The British officers regained control of their men and reformed them for the march to Concord, but in the surrounding countryside the hornet’s nest of Minute Men were swarming.
When they arrived in Concord they found most of the arms had been evacuated. While they fruitlessly searched the buildings and nearby farms, the militia formed on the hills over looking the North Bridge over the Concord River. They formed into a column and marched against the regulars on the opposite bank. To the militia’s surprise the British fired a live volley and two Minute Men fell dead. The militia stopped and fired a volley of their own, and this time it was the British who broke. For most of the redcoats it was their first terrifying taste of combat, and facing an overwhelming force in a confusing situation, they did the unthinkable; the vaunted Lobsterback turned tail and ran.
Both sides then settled into a tense standoff, watching each other from defensive positions while the remainder of the British forces finished their empty search of Concord Town. A local lunatic wandered between the lines selling hard cider to both sides, who sat in stunned disbelief that lethal shots had actually been fired, that blood had finally and truly been spilled.
After lunch the British formed into columns for the march back to Boston. About a mile east of Concord at a crossroads and bridge named Merriam’s Corner, the colonists descended on the British column. To the increasingly worried regulars it was “as if men fell from the sky.” From there, and at places named Bloody Angle, Mason’s Farm, and Fiske’s Hill, the militiamen ambushed the retreating regulars, sniping at them from behind walls and trees with an accurate and deadly fire. At Lexington, the bloodied and bandaged men of Parker’s militia gained revenge when they initiated an ambush which wounded Col. Smith himself.

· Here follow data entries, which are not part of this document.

DFT results

| compound | symmetry | method | remark | result | observed |
|---|---|---|---|---|---|
| calcium iron nitride (Ca6FeN5) | P6_3/mcm | r²SCAN | - | first-order pressure coefficient of the electronic gap -4.0 meV/GPa; calculated band-gap deformation potential dE_g/d ln V 0.33 eV; d ln M/d ln V 0.17; B 82.9 GPa | - |
| C2H3N3S | P2_1/c | r2SCAN+rVV10 | - | average electron effective mass 4.90 m₀ | - |
| lithium thallium iridium oxide (Li6TlIrO6) | R-3m | r²SCAN | - | rigidity modulus 54.2 GPa; Young modulus 138 GPa; Poisson's ratio 0.28; density 6.36 g/cc; B 103 GPa; universal anisotropy index A^U 0.32 | - |
| platinum niobium selenide (PtNb8Se20) | C2/m | r2SCAN+rVV10 | - | average QTAIM charge of Pt -0.10 e; average QTAIM charge of Nb 1.58 e; average QTAIM charge of Se -0.63 e | - |
| yttrium cobalt nickel carbide (Y2CoNiC) | P4/mmm | r²SCAN | - | Ni-site Vzz 1.85 ×10²¹ V/m²; asymmetry parameter of the electric field gradient at Ni 0.00; unsigned quadrupole coupling constant (QCC) of Ni 7.25 MHz; highest nuclear quadrupole resonance frequency of nickel 3.63 MHz; C-site Vzz -2.81 ×10²¹ V/m²; asymmetry parameter of the electric field gradient at C 0.00 | - |
| PuPd2PH | Cmcm | r²SCAN | - | heat of formation -0.7 eV atom⁻¹ | - |
| CaFe2Sb2(PO4)6 | R-3 | r2SCAN+U | - | d ln M/d ln V 0.00; B 70.5 GPa | - |
| BaHf(PO4)2 | P-3m1 | r²SCAN | - | barium 5p occupation number per atom 6.0; centre of gravity of the occupied Ba 5p states with respect to the top of the valence band -10.28 eV; hafnium 5d occupation number per atom 1.7; centre of gravity of the occupied Hf 5d states with respect to the top of the valence band -4.30 eV; phosphorus 3p occupation number per atom 1.0; centre of gravity of the occupied P 3p states with respect to the top of the valence band -4.89 eV | - |
| copper platinum tantalum oxide (CuPtTaO6) | P4_2nm | r2SCAN+U | - | copper 3d occupation number per atom 9.0; mean energy of the filled copper 3d states measured from the Fermi level -4.50 eV; platinum 5d occupation number per atom 7.4; mean energy of the filled platinum 5d states measured from the Fermi level -4.25 eV; tantalum 5d occupation number per atom 2.3; mean energy of the filled tantalum 5d states measured from the Fermi level -4.60 eV | - |
| HfZrPt2Cu2In2 | P-4m2 | r²SCAN | - | closest Cu–In contact distance 2.79 Å; closest Hf–Cu contact distance 2.79 Å; closest Hf–Pt contact distance 2.80 Å; closest Pt–In contact distance 2.80 Å; closest Zr–Pt contact distance 2.83 Å | - |
| holmium manganese silicide (HoMnSi) | Pnma | r²SCAN | - | Mn-site Vzz 1.84 ×10²¹ V/m²; asymmetry parameter of the electric field gradient at Mn 0.87; unsigned quadrupole coupling constant (QCC) of Mn 14.7 MHz; highest nuclear quadrupole resonance frequency of manganese 3.97 MHz; Si-site Vzz 1.81 ×10²¹ V/m²; asymmetry parameter of the electric field gradient at Si 0.36 | - |
| Rb2GeO3 | P2_1/c | r²SCAN | - | hole mass 11° off the ab-plane normal 35 m₀ | - |
| tungsten cobalt boride (WCo10B3) | Fm-3m | r²SCAN | - | W 5d contribution to N(EF) in states per eV per W atom 0.30; Co 3d contribution to N(EF) in states per eV per Co atom 0.63; B 2p contribution to N(EF) in states per eV per B atom 0.088 | - |
| lead lanthanum oxide (Pb4La2O7) | P-1 | r2SCAN+rVV10 | - | elastic tensor component C45 -3.9 GPa; elastic tensor component C46 0.2 GPa; elastic tensor component C56 -2.0 GPa | - |
| C15H21N2P | P-1 | r2SCAN+rVV10 | - | average electron effective mass 5.70 m₀ | - |
| K2SeCl8 | C2/m | r2SCAN+rVV10 shifted to the HSE06 gap | - | direct-transition absorption onset at α = 1 × 10⁴ cm⁻¹ 2.87 eV; calculated onset energy in excess of the band gap Eg 0.08 eV; direct-transition absorption onset at α = 10 × 10⁴ cm⁻¹ 2.93 eV; optical absorption coefficient for vertical transitions at a wavelength of 589 nm 0.00 per μm; ideal PCE at 0.5 μm absorber thickness (direct transitions only) 5.9 % | - |
| CaCo9Si4 | I4/mcm | r²SCAN | - | average QTAIM charge of Ca 1.42 e; average QTAIM charge of Co -0.24 e; average QTAIM charge of Si 0.19 e | - |
| Ca8Rh2Pt | Cm | r²SCAN | - | Ca 3d contribution to N(EF) in states per eV per Ca atom 0.46; Rh 4d contribution to N(EF) in states per eV per Rh atom 0.23; Pt 5d contribution to N(EF) in states per eV per Pt atom 0.11 | - |
| copper zinc antimonide (CuZnSb2) | P-3m1 | r²SCAN | - | unscreened free-carrier plasma energy ħω_p 8.03 eV; smallest eigenvalue of the unscreened plasma frequency tensor 7.87 eV; lowest plasmon energy 15.19 eV; −Re(ε)/Im(ε) at a wavelength of 633 nm 0.97; solar absorptance of an opaque sample 23 %; visible transmittance T_vis at a film thickness of 10 nm 24 % | - |
| Zn2InSbO6 | C2/c | r²SCAN | - | antimony 5s occupation number per atom 0.7; centre of gravity of the occupied Sb 5s states with respect to the top of the valence band -8.01 eV; antimony 5p occupation number per atom 1.1; centre of gravity of the occupied Sb 5p states with respect to the top of the valence band -4.53 eV; oxygen 2p occupation number per atom 5.1; centre of gravity of the occupied O 2p states with respect to the top of the valence band -2.57 eV | - |
| WCoB | Pnma | r²SCAN | - | tungsten 5d occupation number per atom 4.9; mean energy of the filled tungsten 5d states measured from the Fermi level -3.82 eV; cobalt 3d occupation number per atom 7.8; mean energy of the filled cobalt 3d states measured from the Fermi level -2.45 eV; boron 2p occupation number per atom 2.7; mean energy of the filled boron 2p states measured from the Fermi level -4.67 eV | - |
| intermetallic Ga3Al13 | Amm2 | r²SCAN | - | unscreened free-carrier plasma energy ħω_p 10.52 eV; smallest eigenvalue of the unscreened plasma frequency tensor 10.29 eV; lowest plasmon energy 15.35 eV; −Re(ε)/Im(ε) at a wavelength of 633 nm 1.9; solar absorptance of an opaque sample 9 %; visible transmittance T_vis at a film thickness of 10 nm 7 % | - |
| strontium silver lead chloride (Sr2AgPbCl8) | P-1 | r2SCAN+rVV10 shifted to the HSE06 gap | - | n (λ = 589 nm, E at 46° to b) 1.84; refractive index at 589 nm at 41° to the c axis 2.25; n (λ = 589 nm, E at 44° to b) 2.47 | - |
| intermetallic BaAu6Bi2 | Immm | r2SCAN+rVV10 | - | color coordinate L* 81; a* value 0.00; b* 1; chroma in the CIE L*a*b* colour space 1 | - |
| Ti3Pd3GeSi2 | P-62m | r²SCAN | - | color coordinate L* 77; a* value 1; b* 3; chroma in the CIE L*a*b* colour space 4 | - |
| intermetallic ZrPd5 | Cmmm | r²SCAN | - | Zr-site Vzz 1.30 ×10²¹ V/m²; asymmetry parameter of the electric field gradient at Zr 0.48; unsigned quadrupole coupling constant (QCC) of Zr 5.55 MHz; highest nuclear quadrupole resonance frequency of zirconium 1.60 MHz | - |
| NdYS3 | Pnma | r2SCAN shifted to the HSE06 gap | 4f levels left out | calculated onset energy in excess of the band gap Eg 0.52 eV; direct-transition absorption onset at α = 10 × 10⁴ cm⁻¹ 3.06 eV; optical absorption coefficient for vertical transitions at a wavelength of 589 nm 1.0 per μm; ideal PCE at 0.5 μm absorber thickness (direct transitions only) 12.7 % | - |
| Cs2IF | P4/nmm | r2SCAN shifted to the HSE06 gap + spin-orbit coupling | - | long-wavelength limit of the optical refractive index n∞ 1.67; optical permittivity ε_opt 2.78; n(589 nm) 1.70; optical anisotropy Δn in the long-wavelength limit 0.011; birefringence at 589 nm 0.014; νd 31 | - |
| ytterbium aluminum sulfide (YbAl2S4) | Cccm | r2SCAN shifted to the HSE06 gap | - | long-wavelength limit of the optical refractive index n∞ 2.11; optical permittivity ε_opt 4.47; n(589 nm) 2.18; optical anisotropy Δn in the long-wavelength limit 0.036; birefringence at 589 nm 0.035; νd 23 | - |
| sodium thallium indium chloride (NaTlIn2Cl4) | P2/m | HSE06 | - | calculated energy gap 1.9 eV | - |
| C2HAgN4O2 | P2_1/c | r2SCAN+rVV10 | - | mean atomic volume 11 Å^3/atom | volume 11.75 Å³/atom (296 K, diffraction) |
| yttrium zinc indium telluride (YZnInTe3) | Pnma | r2SCAN+rVV10 | - | calculated minimum direct band gap with spin-orbit coupling 1.22 eV | - |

The planned British withdrawal was now a rout, with British officers having to draw their swords to force their men into lines to engage the yankee militia which swarmed around them like angry wasps. They were close to surrender until they were met with a relief force of 1,000 men with artillery under Lord Percy. Under Percy the reformed column resumed the march in good order, but even more militia had taken the field and the harassing raids and ambushes continued with increasing ferocity and lethality all the way back to Boston. With the increasing desperation of their plight the famed British discipline broke down yet again and soldiers began plundering and looting houses and taverns along the route of march, killing anyone they suspected of being involved in the fighting, including two drunks in Menotomy whose only crime was being too drunk to hide in the cellar.
By dark the ragged column of British marched back into Boston under the protective guns of the Royal Navy. They had marched more than 40 miles in 21 hours, had not slept, been under fire for eight hours, and had lost 75 men killed, 174 wounded and 53 missing. When they woke the next morning Boston was surrounded by a militia force of over 15,000. The nascent beginnings of the Continental Army had marched from all over New England when the rumor of spilled blood was born true.
Although a state of actual war now existed between the colonies and Great Britain, it would be more than a year of debates before the course of complete separation and independence was finally decided upon on July 4th, 1776, widely recognized as the birth of our nation. But it was on that bright spring morning at Lexington Green that the first step on the path to our ordained destiny as the Great Experiment, towards American Exceptionalism, to freedom and liberty, was finally and irrevocably taken.